PROBLEM: The full listing should be transcribed verbatim.

————

Crystal & Symmetry & Case & measured & Method & Remark & Result \\
\hline
Pt$_2$CuAl & P4/mmm & neutral V$_\text{Cu}$ defect, 32-atom cell & - & DFT-PBE & - & average nearest-neighbor outward relaxation at the defect site -0.033 Å; largest displacement magnitude among host-lattice atoms 0.054 Å \\
(11$\bar{2}$0) CoPtNi surface & P3m1 & 5.2 Å film & - & CHGNet 0.3.0 (machine-learned potential) & - & surface energy per unit area 1.50 J m⁻² \\
LiNbO3-type magnesium metasilicate & - & neutral V$_\text{Mg}$ defect, 40-atom cell & - & r2SCAN+D3(BJ)-ATM & - & total magnetic moment per cell 2 μ_B; max. atomic spin moment m$_s$ 0.262 μ_B \\
ζ′-Au$_5$Sn & - & Ga$_\text{Sn}$ defect, 1 in 4 & - & PBE+D3(BJ) & doubtful: it includes the strain energy of another functional's geometry & ΔE$_{sub}$ -0.16 eV \\
AlB2-type lutetium diboride & P6/mmm & - & - & DFT-r2SCAN & - & electronic DOS in a window of about ±0.2 eV centered on the Fermi energy 0.262 states/eV per atom; mean Fermi speed 7.240 10⁵ m/s \\
(010) In$_3$P$_2$Sb surface & Imm2 & 6.4 Å film & - & DFT-r2SCAN & - & average nearest-neighbour interatomic distance 2.591 Å; vertical distance between the film's topmost and bottommost nuclei 4.751 Å; closest atom–atom distance 2.541 Å \\
TaWS4 & Cm & sheet, 1 layer & - & DFT (LDA) & - & workfunction 6.09 eV \\
In2AlP3 & I-4m2 & (100) surface, 4.1 Å film & - & HSE06@PBE & - & CBM depth below vacuum 3.46 eV \\
ScGaAl2N4 & Cm & (010) surface, 4.9 Å film & - & DFT-PBE & - & ionisation energy 4.81 eV \\
(111) antifluorite disodium telluride surface & - & 8.2 Å film & - & PBE0@PBE & - & theoretical smallest direct gap 3.737 eV \\
scandium diboride & Cmmm & - & - & DFT-PBEsol & - & electronic DOS in a window of about ±0.4 eV centered on the Fermi energy 0.294 states/eV per atom; unscreened plasma energy averaged over polarisation directions 5.646 eV; direction-averaged resistivity scaling figure of merit (ρ$_{0λ}$) 9.768 10⁻¹⁶ Ω m² \\
Pb6SeSTe4 & #65 & - & - & GFN1-xTB (tight binding) & - & bulk modulus 97 GPa \\
tin(IV) oxide & - & thin film exposing the (001) face, about 8 Å thick, with Ge for the outermost Sn & - & DFT-HSE06 & - & ionisation energy 8.66 eV \\
WGeSi & Amm2 & neutral Ge vacancy (next to 2 Ge, 3 Si and 5 W), 24-atom cell, from the pure elements & - & PET-MAD-S 1.6 (machine-learned potential) & - & ΔE$_f$ 1.16 eV \\
(001) alpha-plumbous fluoride surface & Pnma & 3.8 Å film & - & DFT-PBEsol & - & surface energy per unit area 0.19 J m⁻² \\
HfZrTiN$_3$ & P3m1 & neutral V$_\text{Zr}$ defect, 24-atom cell, from the pure elements & - & DFT-PBEsol & - & ΔE$_f$ 3.13 eV \\
Ba$_2$PbTi$_3$O$_9$ & P3m1 & - & - & revPBE & - & harmonic mean of the directional hole effective masses 1.548 m0 \\
face-centered cubic gold & - & - & - & r2SCAN+D3(BJ) & - & electronic DOS in a window of about ±0.2 eV centered on the Fermi energy 0.263 states/eV per atom; mean Fermi speed 14.47 10⁵ m/s \\
Ti$_3$Co$_3$GeSi$_2$ & P$\bar{6}$2m & - & - & WC & - & electronic DOS in a window of about ±0.4 eV centered on the Fermi energy 0.715 states/eV per atom \\
KNi$_2$Se$_2$ & I4/mmm & neutral V$_\text{Ni}$ defect, 25-atom cell & - & DFT-PBEsol & - & electronic DOS in a window of about ±0.4 eV centered on the Fermi energy 1.020 states/eV per atom \\
inverse spinel magnesium orthostannate & Imma & Al$_\text{Sn}$ defect, 1 in 4 & - & HSE03 & - & theoretical largest eigenvalue gap in the neighborhood of the Fermi level 3.514 eV; theoretical gap between the highest occupied and lowest unoccupied levels 0.000 eV; total magnetic moment per cell 1 μ_B; max. atomic spin moment m$_s$ 0.303 μ_B \\
HfSSe & P3m1 & 2D sheet, 1 layer & - & HSE06@PBE & - & theoretical smallest direct gap 2.592 eV \\
dicesium tin hexaiodide & Fm$\bar{3}$m & - & volume = 43.67 Å³/atom (293 K, diffraction) & PET-OMat-S (machine-learned potential) & - & atomic volume 48.8 Å3/atom \\
(111) Cu3Au-type Pt$_3$Mn surface & - & 4.5 Å film & - & DFT-PBE & - & workfunction 5.18 eV \\
Ba2ZrHfO6 & Fm-3m & - & - & DFT-PBEsol & doubtful & ε(0) 52.7 \\
BaIn4 & I4/mmm & neutral Ba vacancy, 25-atom cell & - & DFT-PBEsol & - & electronic DOS in a window of about ±0.4 eV centered on the Fermi energy 0.331 states/eV per atom \\
Fe4Co & I4/mmm & (001) surface, 14.3 Å film & - & AM05 & - & total magnetic moment per atom 2.48 Bohr magnetons per atom \\
(11$\bar{2}$0) niobium monophosphide surface & P$\bar{6}$m2 & 11.5 Å film & - & DFT-PBEsol & - & workfunction 4.10 eV \\
dihafnium silicide & I4/mcm & neutral V$_\text{Si}$ defect, 24-atom cell & - & DFT (LDA) & - & electronic DOS in a window of about ±0.4 eV centered on the Fermi energy 0.544 states/eV per atom \\
VCrCl$_6$ & R3 & - & - & rev-vdW-DF2 & - & lattice parameter a 5.989 Å; unit-cell parameter c 17.06 Å; mass density 2.967 g cm⁻³; average nearest-neighbour interatomic distance 2.348 Å; average spacing between neighboring layers 5.686 Å \\
(110) CsKO surface & F$\bar{4}$3m & 11.7 Å film & - & DFT (LDA) & - & CBM depth below vacuum 1.38 eV \\
(11$\bar{2}$0) RbO$_3$Cl surface & R3m & 6.1 Å film & - & DFT-PBEsol & - & CBM depth below vacuum 1.37 eV \\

————

RESPONSE TO THIS TASK:
Crystal & Symmetry & Case & measured & Method & Remark & Result \\
\hline
Pt$_2$CuAl & P4/mmm & neutral V$_\text{Cu}$ defect, 32-atom cell & - & DFT-PBE & - & average nearest-neighbor outward relaxation at the defect site -0.033 Å; largest displacement magnitude among host-lattice atoms 0.054 Å \\
(11$\bar{2}$0) CoPtNi surface & P3m1 & 5.2 Å film & - & CHGNet 0.3.0 (machine-learned potential) & - & surface energy per unit area 1.50 J m⁻² \\
LiNbO3-type magnesium metasilicate & - & neutral V$_\text{Mg}$ defect, 40-atom cell & - & r2SCAN+D3(BJ)-ATM & - & total magnetic moment per cell 2 μ_B; max. atomic spin moment m$_s$ 0.262 μ_B \\
ζ′-Au$_5$Sn & - & Ga$_\text{Sn}$ defect, 1 in 4 & - & PBE+D3(BJ) & doubtful: it includes the strain energy of another functional's geometry & ΔE$_{sub}$ -0.16 eV \\
AlB2-type lutetium diboride & P6/mmm & - & - & DFT-r2SCAN & - & electronic DOS in a window of about ±0.2 eV centered on the Fermi energy 0.262 states/eV per atom; mean Fermi speed 7.240 10⁵ m/s \\
(010) In$_3$P$_2$Sb surface & Imm2 & 6.4 Å film & - & DFT-r2SCAN & - & average nearest-neighbour interatomic distance 2.591 Å; vertical distance between the film's topmost and bottommost nuclei 4.751 Å; closest atom–atom distance 2.541 Å \\
TaWS4 & Cm & sheet, 1 layer & - & DFT (LDA) & - & workfunction 6.09 eV \\
In2AlP3 & I-4m2 & (100) surface, 4.1 Å film & - & HSE06@PBE & - & CBM depth below vacuum 3.46 eV \\
ScGaAl2N4 & Cm & (010) surface, 4.9 Å film & - & DFT-PBE & - & ionisation energy 4.81 eV \\
(111) antifluorite disodium telluride surface & - & 8.2 Å film & - & PBE0@PBE & - & theoretical smallest direct gap 3.737 eV \\
scandium diboride & Cmmm & - & - & DFT-PBEsol & - & electronic DOS in a window of about ±0.4 eV centered on the Fermi energy 0.294 states/eV per atom; unscreened plasma energy averaged over polarisation directions 5.646 eV; direction-averaged resistivity scaling figure of merit (ρ$_{0λ}$) 9.768 10⁻¹⁶ Ω m² \\
Pb6SeSTe4 & #65 & - & - & GFN1-xTB (tight binding) & - & bulk modulus 97 GPa \\
tin(IV) oxide & - & thin film exposing the (001) face, about 8 Å thick, with Ge for the outermost Sn & - & DFT-HSE06 & - & ionisation energy 8.66 eV \\
WGeSi & Amm2 & neutral Ge vacancy (next to 2 Ge, 3 Si and 5 W), 24-atom cell, from the pure elements & - & PET-MAD-S 1.6 (machine-learned potential) & - & ΔE$_f$ 1.16 eV \\
(001) alpha-plumbous fluoride surface & Pnma & 3.8 Å film & - & DFT-PBEsol & - & surface energy per unit area 0.19 J m⁻² \\
HfZrTiN$_3$ & P3m1 & neutral V$_\text{Zr}$ defect, 24-atom cell, from the pure elements & - & DFT-PBEsol & - & ΔE$_f$ 3.13 eV \\
Ba$_2$PbTi$_3$O$_9$ & P3m1 & - & - & revPBE & - & harmonic mean of the directional hole effective masses 1.548 m0 \\
face-centered cubic gold & - & - & - & r2SCAN+D3(BJ) & - & electronic DOS in a window of about ±0.2 eV centered on the Fermi energy 0.263 states/eV per atom; mean Fermi speed 14.47 10⁵ m/s \\
Ti$_3$Co$_3$GeSi$_2$ & P$\bar{6}$2m & - & - & WC & - & electronic DOS in a window of about ±0.4 eV centered on the Fermi energy 0.715 states/eV per atom \\
KNi$_2$Se$_2$ & I4/mmm & neutral V$_\text{Ni}$ defect, 25-atom cell & - & DFT-PBEsol & - & electronic DOS in a window of about ±0.4 eV centered on the Fermi energy 1.020 states/eV per atom \\
inverse spinel magnesium orthostannate & Imma & Al$_\text{Sn}$ defect, 1 in 4 & - & HSE03 & - & theoretical largest eigenvalue gap in the neighborhood of the Fermi level 3.514 eV; theoretical gap between the highest occupied and lowest unoccupied levels 0.000 eV; total magnetic moment per cell 1 μ_B; max. atomic spin moment m$_s$ 0.303 μ_B \\
HfSSe & P3m1 & 2D sheet, 1 layer & - & HSE06@PBE & - & theoretical smallest direct gap 2.592 eV \\
dicesium tin hexaiodide & Fm$\bar{3}$m & - & volume = 43.67 Å³/atom (293 K, diffraction) & PET-OMat-S (machine-learned potential) & - & atomic volume 48.8 Å3/atom \\
(111) Cu3Au-type Pt$_3$Mn surface & - & 4.5 Å film & - & DFT-PBE & - & workfunction 5.18 eV \\
Ba2ZrHfO6 & Fm-3m & - & - & DFT-PBEsol & doubtful & ε(0) 52.7 \\
BaIn4 & I4/mmm & neutral Ba vacancy, 25-atom cell & - & DFT-PBEsol & - & electronic DOS in a window of about ±0.4 eV centered on the Fermi energy 0.331 states/eV per atom \\
Fe4Co & I4/mmm & (001) surface, 14.3 Å film & - & AM05 & - & total magnetic moment per atom 2.48 Bohr magnetons per atom \\
(11$\bar{2}$0) niobium monophosphide surface & P$\bar{6}$m2 & 11.5 Å film & - & DFT-PBEsol & - & workfunction 4.10 eV \\
dihafnium silicide & I4/mcm & neutral V$_\text{Si}$ defect, 24-atom cell & - & DFT (LDA) & - & electronic DOS in a window of about ±0.4 eV centered on the Fermi energy 0.544 states/eV per atom \\
VCrCl$_6$ & R3 & - & - & rev-vdW-DF2 & - & lattice parameter a 5.989 Å; unit-cell parameter c 17.06 Å; mass density 2.967 g cm⁻³; average nearest-neighbour interatomic distance 2.348 Å; average spacing between neighboring layers 5.686 Å \\
(110) CsKO surface & F$\bar{4}$3m & 11.7 Å film & - & DFT (LDA) & - & CBM depth below vacuum 1.38 eV \\
(11$\bar{2}$0) RbO$_3$Cl surface & R3m & 6.1 Å film & - & DFT-PBEsol & - & CBM depth below vacuum 1.37 eV \\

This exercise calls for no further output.